Biosphere is likely the first jazz album to include compositions by Lee Konitz, Eric Clapton and the band Coldplay. More surprising, though, is the fact that all of the songs make sense in the context of the album. German-born pianist Florian Weber, also one-third of the trio Minsarah, plays with a style marked by melodic lyricism, intense dexterity and a background in the sciences that seems to fuel a predilection for odd rhythms. His interpretations have as much spark as his quirky originals.
Weber frequently plays acoustic and electric pianos simultaneously, and his general tactic is to hold down an ostinato on one keyboard while soloing on the other. Guitarist Lionel Loueke, bassist Thomas Morgan and drummer/tablas player Dan Weiss actively participate in the shaping of the sound. Loueke’s muted guitar adds a great texture, and his own “Mivakpola” acts as a perfect respite between Coldplay’s “Clocks” and R&B singer Jamiroquai’s “Cosmic.”

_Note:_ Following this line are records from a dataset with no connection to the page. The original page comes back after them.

Computed values

When tBuNH2 adsorbed on hydroxylated monoclinic HfO2(-111), with 2.3 terminal OH and 2.3 bridging OH per nm² (non-dissociative adsorption, θ = 0.76 nm⁻²) is calculated with r2SCAN+rVV10, the deformation energy of the surface is 0.28 eV, the adsorbate deformation energy is 0.06 eV, the adsorbate-surface interaction energy relative to the deformed fragments is -1.95 eV and the nonlocal dispersion contribution to the adsorption energy is -0.41 eV.

When DMATMS adsorbed on the bare Mo(110) surface (non-dissociative adsorption, θ = 0.89 nm⁻²) is calculated with r2SCAN+rVV10 (remark: at best metastable, as a reacted form is lower in r2SCAN+rVV10), the deformation energy of the surface is 0.11 eV, the adsorbate deformation energy is 0.33 eV, the adsorbate-surface interaction energy relative to the deformed fragments is -1.76 eV and the nonlocal dispersion contribution to the adsorption energy is -0.72 eV.

We ran r2SCAN+rVV10 on Sn(OMe)4 adsorbed on hydroxylated α-Al2O3(0001), with 15.3 bridging OH per nm² (non-dissociative adsorption, θ = 0.73 nm⁻²) and found that its deformation energy of the surface is 0.70 eV, its adsorbate deformation energy is 1.52 eV, its adsorbate-surface interaction energy relative to the deformed fragments is -4.30 eV and its nonlocal dispersion contribution to the adsorption energy is -0.65 eV.

We ran r2SCAN+rVV10 on hexafluorobutadiene adsorbed on hydroxylated anatase TiO2(001), with 4.7 terminal OH per nm² (coverage 0.78 per nm², intact) (remark: the real surface's reconstruction is left out) and found that its deformation energy of the surface is 0.02 eV, its adsorbate deformation energy is 0.01 eV, its adsorbate-surface interaction energy relative to the deformed fragments is -0.61 eV and its nonlocal dispersion contribution to the adsorption energy is -0.35 eV.

We ran r2SCAN+rVV10 on SiH4 on unpassivated, bare Cu(110) (non-dissociative adsorption, θ = 0.93 nm⁻²) (remark: at best metastable, as a reacted form is lower in r2SCAN+rVV10) and found that its deformation energy of the surface is 0.05 eV, its adsorbate deformation energy is 1.46 eV, its adsorbate-surface interaction energy relative to the deformed fragments is -2.51 eV, its nonlocal dispersion contribution to the adsorption energy is -0.24 eV, its ΔE_ZPE on adsorption is 0.00 eV and its highest-frequency harmonic mode of the adsorbate is 2211 cm⁻¹.

We ran r2SCAN+rVV10 on ZnMe2 adsorbed on bare RuAl(110) (non-dissociative adsorption, θ = 1.00 nm⁻²) (remark: at best metastable, as a reacted form is lower in r2SCAN+rVV10) and found that its deformation energy of the surface is 0.15 eV, its adsorbate deformation energy is 0.58 eV, its adsorbate-surface interaction energy relative to the deformed fragments is -2.53 eV and its nonlocal dispersion contribution to the adsorption energy is -0.41 eV.

We ran r2SCAN+rVV10 on BH3 adsorbed on TiN(111) with a full monolayer of NH at the next N lattice sites (non-dissociative adsorption, θ = 1.08 nm⁻²) (remark: an idealized termination; a bond of the surface opens) and found that its deformation energy of the surface is 1.00 eV, its adsorbate deformation energy is 1.15 eV, its adsorbate-surface interaction energy relative to the deformed fragments is -3.50 eV, its nonlocal dispersion contribution to the adsorption energy is -0.18 eV, its ΔE_ZPE on adsorption is 0.11 eV and its highest-frequency harmonic mode of the adsorbate is 2297 cm⁻¹.

When AlMe2(OiPr) adsorbed on fluorinated monoclinic ZrO2(-111), with 18.0 F per nm² (coverage 0.75 per nm², intact) is calculated with r2SCAN+rVV10 (remark: the surface is metastable, as it has a lower form; a bond of the surface opens), the deformation energy of the surface is 1.73 eV, the adsorbate deformation energy is 1.17 eV, the adsorbate-surface interaction energy relative to the deformed fragments is -5.03 eV and the nonlocal dispersion contribution to the adsorption energy is -0.58 eV.

When AlHMe2 adsorbed on amorphous SiO2 with 4.1 OH per nm² (non-dissociative adsorption, θ = 0.69 nm⁻²) is calculated with r2SCAN+rVV10 (remark: one small patch, and a learned potential made the glass; the surface is metastable, as it has a lower form; at best metastable, as a reacted form is lower in r2SCAN+rVV10), the deformation energy of the surface is 0.22 eV, the adsorbate deformation energy is 0.26 eV, the adsorbate-surface interaction energy relative to the deformed fragments is -1.84 eV and the nonlocal dispersion contribution to the adsorption energy is -0.19 eV.

We ran r2SCAN+rVV10 on HfCl4 on unpassivated, bare Nb(110) (non-dissociative adsorption, θ = 0.81 nm⁻²) (remark: partly dissociated, with a bond stretched by over 18%; at best metastable, as a reacted form is lower in r2SCAN+rVV10) and found that its deformation energy of the surface is 0.55 eV, its adsorbate deformation energy is 3.76 eV, its adsorbate-surface interaction energy relative to the deformed fragments is -7.69 eV, its nonlocal dispersion contribution to the adsorption energy is -0.74 eV, its ΔE_ZPE on adsorption is 0.00 eV and its highest-frequency harmonic mode of the adsorbate is 286 cm⁻¹.

We ran r2SCAN+rVV10 on atomic Cl adsorbed on amorphous Si3N4 with 4.3 NH2 and 4.3 NH per nm² (adsorbate density 0.86 nm^-2) (remark: one small patch, and a learned potential made the glass; the surface is metastable, as it has a lower form; a bond of the surface opens) and found that its deformation energy of the surface is 2.82 eV, its adsorbate-surface interaction energy relative to the deformed fragments is -5.27 eV, its nonlocal dispersion contribution to the adsorption energy is -0.16 eV, its ΔE_ZPE on adsorption is 0.04 eV and its highest-frequency harmonic mode of the adsorbate is 525 cm⁻¹.

We ran r2SCAN+rVV10 on GaMe3 adsorbed on hydroxylated β-Ga2O3(010), with 5.8 terminal OH and 5.8 bridging OH per nm² (non-dissociative adsorption, θ = 0.73 nm⁻²) and found that its deformation energy of the surface is 0.14 eV, its adsorbate deformation energy is 0.17 eV, its adsorbate-surface interaction energy relative to the deformed fragments is -1.42 eV and its nonlocal dispersion contribution to the adsorption energy is -0.37 eV.

When HfCp(NMe2)3 adsorbed on bare AlN(10-10) (non-dissociative adsorption, θ = 0.59 nm⁻²) is calculated with r2SCAN+rVV10 (remark: partly dissociated, with a bond stretched by over 18%; at best metastable, as a reacted form is lower in r2SCAN+rVV10), the deformation energy of the surface is 1.99 eV, the adsorbate deformation energy is 6.09 eV, the adsorbate-surface interaction energy relative to the deformed fragments is -12.30 eV and the nonlocal dispersion contribution to the adsorption energy is -1.08 eV.

We ran r2SCAN+rVV10 on SiH3(NMe2) adsorbed on bare wurtzite ZnO(10-10) (coverage 0.75 per nm², intact) (remark: at best metastable, as a reacted form is lower in r2SCAN+rVV10) and found that its deformation energy of the surface is 0.42 eV, its adsorbate deformation energy is 1.27 eV, its adsorbate-surface interaction energy relative to the deformed fragments is -3.21 eV and its nonlocal dispersion contribution to the adsorption energy is -0.40 eV.

We ran r2SCAN+rVV10 on TaCl5 adsorbed on Si(110), with one H on each top Si atom (coverage 0.80 per nm², intact) and found that its deformation energy of the surface is 0.04 eV, its adsorbate deformation energy is 0.16 eV, its adsorbate-surface interaction energy relative to the deformed fragments is -0.66 eV, its nonlocal dispersion contribution to the adsorption energy is -0.38 eV, its ΔE_ZPE on adsorption is 0.01 eV and its highest-frequency harmonic mode of the adsorbate is 418 cm⁻¹.

We ran r2SCAN+rVV10 on ZrCl4 adsorbed on the clean GaAs(110) surface (non-dissociative adsorption, θ = 0.74 nm⁻²) and found that its deformation energy of the surface is 0.37 eV, its adsorbate deformation energy is 1.14 eV, its adsorbate-surface interaction energy relative to the deformed fragments is -2.75 eV, its nonlocal dispersion contribution to the adsorption energy is -0.44 eV, its ΔE_ZPE on adsorption is 0.01 eV and its highest-frequency harmonic mode of the adsorbate is 386 cm⁻¹.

Weiss gets plenty of opportunities for taut solos, but his best work comes in “Biosphere,” a piece written in the insane meter of 25/16, wherein the drummer switches between traps and tablas. Konitz and Weber receive co-credit for a recasting of “All the Things You Are” titled “Evolution,” which focuses more on improvisation than theme. (Minsarah is probably better known as the rhythm section in Konitz’s New Quartet.) Wrapping up with Clapton’s ballad “Tears in Heaven,” Weber gives listeners a chance to catch their breath and contemplate the progressive set that has just flown by. Most of the details will linger long after the album is over.